Ambra incident

InteleShare Incident

Ambra experienced a major incident on December 20, 2024 affecting Web Services and Image Processing and 1 more component, lasting 2h 40m. The incident has been resolved; the full update timeline is below.

Started: Dec 20, 2024, 06:02 PM UTC
Resolved: Dec 20, 2024, 08:43 PM UTC
Duration: 2h 40m
Detected by Pingoru: Dec 20, 2024, 06:02 PM UTC

Affected components

Web ServicesImage ProcessingImage Viewing

Update timeline

investigating Dec 20, 2024, 06:02 PM UTC

We have received reports of issues on the InteleShare platform. Engineering teams are currently investigating. Additional information will be provided as soon as it is available.
investigating Dec 20, 2024, 06:26 PM UTC

Currently we are experiencing platform issues related to viewing images. Our Engineering teams are actively investigating and working to identify the root cause. We understand the urgency and we appreciate your patience as we work to address the issue.
investigating Dec 20, 2024, 06:57 PM UTC

Our engineering teams have identified issues related to storage nodes, but are still are working to determine the root cause and a fix.
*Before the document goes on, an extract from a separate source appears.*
First-principles data

Within PET-OMat-S (machine-learned potential), the (110) surface of VCo2Al (Fm-3m) (8.0 Å film) is found to have a surface formation energy of 2.2 J m-2.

We are continuing to investigate and will provide further updates as soon as possible.
identified Dec 20, 2024, 07:33 PM UTC

We are currently experiencing study viewing issues due to an overload of incoming requests which is impacting our storage nodes. Our Engineering team has identified the root cause and is actively working on a solution. We are committed to resolving the issue as quickly as possible and will provide updates as they become available. We appreciate your patience and understanding during this time.
monitoring Dec 20, 2024, 08:02 PM UTC

Remediation to mitigate the issue has been applied. The ability to view images has improved at this time however we will continue to monitor the situation to ensure there are no further issues and send additional updates on any new developments.
resolved Dec 20, 2024, 08:43 PM UTC

The incident has been fully resolved and service is back to normal levels. Our team will be conducting a root cause analysis and sharing as soon as possible. We will continue to monitor the situation to ensure there are no further issues.
postmortem Jan 14, 2025, 12:50 AM UTC

An internally-initiated data migration job began using too many resources and interfering with normal system operation. During this period interactive performance \(User Interface\) was slower than usual and background activities were being queued faster than they could be processed, creating a large backlog. Once the cause of the issue had been determined, we cancelled the data migration job. Interactive performance returned to normal, though background activities such as ingestion of new studies continued to be delayed until the queue backlog had been fully processed.